Dr. Arlecia Simmons speaks at the Granville Hicks Leadership Academy. (Photo special to The Panther)


Reaching more people with ministries through the use of digital media was the focus of the “Go Ye and Tweet: Using Digital Media for Ministry” event on Feb. 1 during the Granville Hicks Leadership Academy held at Claflin University.

The Rev. Dr. Arlecia D. Simmons, a minister and Claflin professor teaching social media/digital media, promoted use of social media in church by highlighting positive outcomes from fusing technology with old concepts. She suggested churches hire a market place ministry consultant.

Simmons posed the question of how congregations can be served in the present age.

“Some of you believe Facebook is the devil. It can be used for the Lord’s work,” Simmons said.

Several audience members expressed fears of incorporating technology into their ministries.

Their concerns:

  • “Someone taking something political that wasn’t mean to be taken political.”
  • “Reaching people who don’t have good intentions.”
  • “Turning off the older generations in the church because of technology.”
  • “Not having someone who can run the technology.”

Simmons urged the audience not to be offended and to understand where she was coming from in regard to traditional ministries’ success. Grow with the times or get left behind, she said.

She said the cellphones of today are great tools. Younger generations can be put to work and monitor and keep up via digital -- even if older generations do not want to.

Ministries today are competing with those reaching a broader audience by use of online, she said. Younger people can be motivated throughout the week instead of only on Sunday.

She said there are no excuses now for not incorporating an online presence in ministries, saying she knows a 91-year-old woman using social media. Age is not a reason to forego social media and other digital tools.

Simmons reiterated that adults can no longer fear technology.

“Congregations that fail to reach out to potential members through digital media will fail,” Simmons said.

She left the audience with tips and solutions for the transition.

“Technology must be coupled with engagement,” Simmons said.

Her tips include knowing the difference between electronic church (radio, television, prayer lines, etc.) and digital church (streaming, podcast, blogging, etc.), investing in SEO and ministry websites and considering other ways of reaching their audience.

“Sometimes people connect with God and words. Other times during the week, so look into podcasting,” Simmons suggested.

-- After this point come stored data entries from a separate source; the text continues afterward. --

Relaxed structures: Sc2Mn2CSi2

One point defect at a time was put into Sc2Mn2CSi2: C vacancy; C-on-Si antisite; Sc interstitial. The perfect cell has 35 atoms. Its lattice was held, and the atoms relaxed.

A neutral C vacancy in Sc2Mn2CSi2 (I4/mmm), 35-atom cell, spin-polarized, relaxed in r2SCAN (doubtful):
{"group": "I4/m", "cell": {"a": 8.49, "c": 13.514}, "sites": [["C", "8h", 0.1094, 0.3021, 0.5], ["Mn", "4c", 0, 0.5, 0], ["Mn", "8h", 0.0942, 0.7925, 0.5], ["Mn", "8h", 0.1004, 0.8024, 0], ["Sc", "4e", 0, 0, 0.1667], ["Sc", "16i", 0.0987, 0.2995, 0.3301], ["Si", "4e", 0, 0, 0.3741], ["Si", "16i", 0.0972, 0.2965, 0.1219]]}

A neutral C vacancy in Sc2Mn2CSi2 (I4/mmm), 35-atom cell, spin-polarized, relaxed in PBEsol:
{"group": "I4/m", "cell": {"a": 8.44, "c": 13.315}, "sites": [["C", "8h", 0.1028, 0.3005, 0.5], ["Mn", "4c", 0, 0.5, 0], ["Mn", "8h", 0.0946, 0.7987, 0.5], ["Mn", "8h", 0.1042, 0.7937, 0], ["Sc", "4e", 0, 0, 0.1623], ["Sc", "16i", 0.098, 0.3004, 0.3302], ["Si", "4e", 0, 0, 0.3821], ["Si", "16i", 0.0982, 0.2951, 0.1127]]}

A neutral C-on-Si antisite in Sc2Mn2CSi2 (I4/mmm), 35-atom cell, spin-polarized, relaxed in r2SCAN:
{"group": "I4", "cell": {"a": 8.49, "c": 13.514}, "sites": [["C", "2a", 0, 0, 0.1948], ["C", "2a", 0, 0, 0.6019], ["C", "8c", 0.102, 0.2965, 0.1006], ["Mn", "4b", 0, 0.5, 0.1018], ["Mn", "8c", 0.0911, 0.8129, 0.1019], ["Mn", "8c", 0.1193, 0.8092, 0.6019], ["Sc", "2a", 0, 0, 0.4313], ["Sc", "2a", 0, 0, 0.7711], ["Sc", "8c", 0.0958, 0.2749, 0.2677], ["Sc", "8c", 0.0998, 0.2989, 0.9317], ["Si", "2a", 0, 0, 0.9775], ["Si", "8c", 0.0949, 0.3048, 0.7265], ["Si", "8c", 0.0995, 0.3005, 0.4746]]}

A neutral C-on-Si antisite in Sc2Mn2CSi2 (I4/mmm), 35-atom cell, spin-polarized, relaxed in PBEsol:
{"group": "I4", "cell": {"a": 8.44, "c": 13.315}, "sites": [["C", "2a", 0, 0, 0.1852], ["C", "2a", 0, 0, 0.6016], ["C", "8c", 0.1007, 0.3006, 0.1008], ["Mn", "4b", 0, 0.5, 0.1003], ["Mn", "8c", 0.0954, 0.8087, 0.1034], ["Mn", "8c", 0.1007, 0.8003, 0.6011], ["Sc", "2a", 0, 0, 0.4326], ["Sc", "2a", 0, 0, 0.7701], ["Sc", "8c", 0.0956, 0.2801, 0.2687], ["Sc", "8c", 0.099, 0.3022, 0.9311], ["Si", "2a", 0, 0, 0.9795], ["Si", "8c", 0.0984, 0.3034, 0.7187], ["Si", "8c", 0.1014, 0.299, 0.4839]]}

A neutral Sc interstitial in Sc2Mn2CSi2 (I4/mmm), 35-atom cell, spin-polarized, relaxed in r2SCAN:
{"group": "I-4", "cell": {"a": 8.49, "c": 13.514}, "sites": [["C", "2a", 0, 0, 0], ["C", "8g", 0.1012, 0.299, 0.4989], ["Mn", "4f", 0, 0.5, 0.5116], ["Mn", "8g", 0.0973, 0.7988, 0.5024], ["Mn", "8g", 0.1031, 0.8021, 0.0016], ["Sc", "2d", 0, 0.5, 0.75], ["Sc", "4e", 0, 0, 0.1701], ["Sc", "8g", 0.0956, 0.2978, 0.3299], ["Sc", "8g", 0.1206, 0.271, 0.6641], ["Si", "4e", 0, 0, 0.3853], ["Si", "8g", 0.0913, 0.3034, 0.1147], ["Si", "8g", 0.1008, 0.2982, 0.8815]]}

A neutral Sc interstitial in Sc2Mn2CSi2 (I4/mmm), 35-atom cell, spin-polarized, relaxed in PBEsol:
{"group": "I-4", "cell": {"a": 8.44, "c": 13.315}, "sites": [["C", "2a", 0, 0, 0], ["C", "8g", 0.1013, 0.3004, 0.4981], ["Mn", "4f", 0, 0.5, 0.5186], ["Mn", "8g", 0.0961, 0.7983, 0.4988], ["Mn", "8g", 0.1045, 0.8024, 0.0064], ["Sc", "2d", 0, 0.5, 0.75], ["Sc", "4e", 0, 0, 0.1702], ["Sc", "8g", 0.0959, 0.2991, 0.3292], ["Sc", "8g", 0.1213, 0.2714, 0.6638], ["Si", "4e", 0, 0, 0.3864], ["Si", "8g", 0.0905, 0.304, 0.1123], ["Si", "8g", 0.1007, 0.2981, 0.8826]]}
Relaxed structures: TaB

In TaB, every B atom was replaced by C or P. Each began in the structure of TaB, and the atoms and the lattice relaxed within its symmetry.

TaB (Cmcm), relaxed in TM (VASP):
{"group": "Cmcm", "cell": {"a": 3.27, "b": 8.669, "c": 3.149}, "sites": [["B", "4c", 0, 0.44, 0.75], ["Ta", "4c", 0, 0.1453, 0.75]]}

TaC (Cmcm), unstable to distortion according to a learned potential, relaxed in r2SCAN (VASP):
{"group": "Cmcm", "cell": {"a": 3.119, "b": 10.288, "c": 3.074}, "sites": [["C", "4c", 0, 0.3578, 0.75], ["Ta", "4c", 0, 0.1454, 0.75]]}

TaC (Cmcm), unstable to distortion according to a learned potential, relaxed in TM (VASP):
{"group": "Cmcm", "cell": {"a": 3.107, "b": 10.042, "c": 3.075}, "sites": [["C", "4c", 0, 0.3625, 0.75], ["Ta", "4c", 0, 0.1444, 0.75]]}

TaP (Cmcm), relaxed in r2SCAN (VASP):
{"group": "Cmcm", "cell": {"a": 3.196, "b": 8.925, "c": 4.351}, "sites": [["P", "4c", 0, 0.399, 0.25], ["Ta", "4c", 0, 0.1147, 0.25]]}

TaP (Cmcm), relaxed in PBEsol (GPAW):
{"group": "Cmcm", "cell": {"a": 3.146, "b": 8.858, "c": 4.288}, "sites": [["P", "4c", 0, 0.4067, 0.25], ["Ta", "4c", 0, 0.1274, 0.25]]}

TaP (Cmcm), relaxed in TM (VASP):
{"group": "Cmcm", "cell": {"a": 3.141, "b": 8.862, "c": 4.278}, "sites": [["P", "4c", 0, 0.408, 0.25], ["Ta", "4c", 0, 0.1285, 0.25]]}

TaC (Cmcm), held on the lattice of TaB, relaxed in r2SCAN (VASP):
{"group": "Cmcm", "cell": {"a": 3.28, "b": 8.695, "c": 3.157}, "sites": [["C", "4c", 0, 0.3748, 0.75], ["Ta", "4c", 0, 0.1369, 0.75]]}

TaC (Cmcm), held on the lattice of TaB, relaxed in TM (VASP):
{"group": "Cmcm", "cell": {"a": 3.27, "b": 8.669, "c": 3.149}, "sites": [["C", "4c", 0, 0.3783, 0.75], ["Ta", "4c", 0, 0.1373, 0.75]]}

She challenged those who are digital ministers and those interested to sit down and turn on Facebook Live to record. Within that, they should highlight sermon points and where they are located for traditional church.

“You’re reaching more people. Keeping the engagement going and connecting with people while you’re speaking brings more viewers,” Simmons emphasized.

She reminded the audience that the goal of the conversation is influence you to go back and talk with your board members about strategies.

“The gospel is free, but ministry comes with a cost.”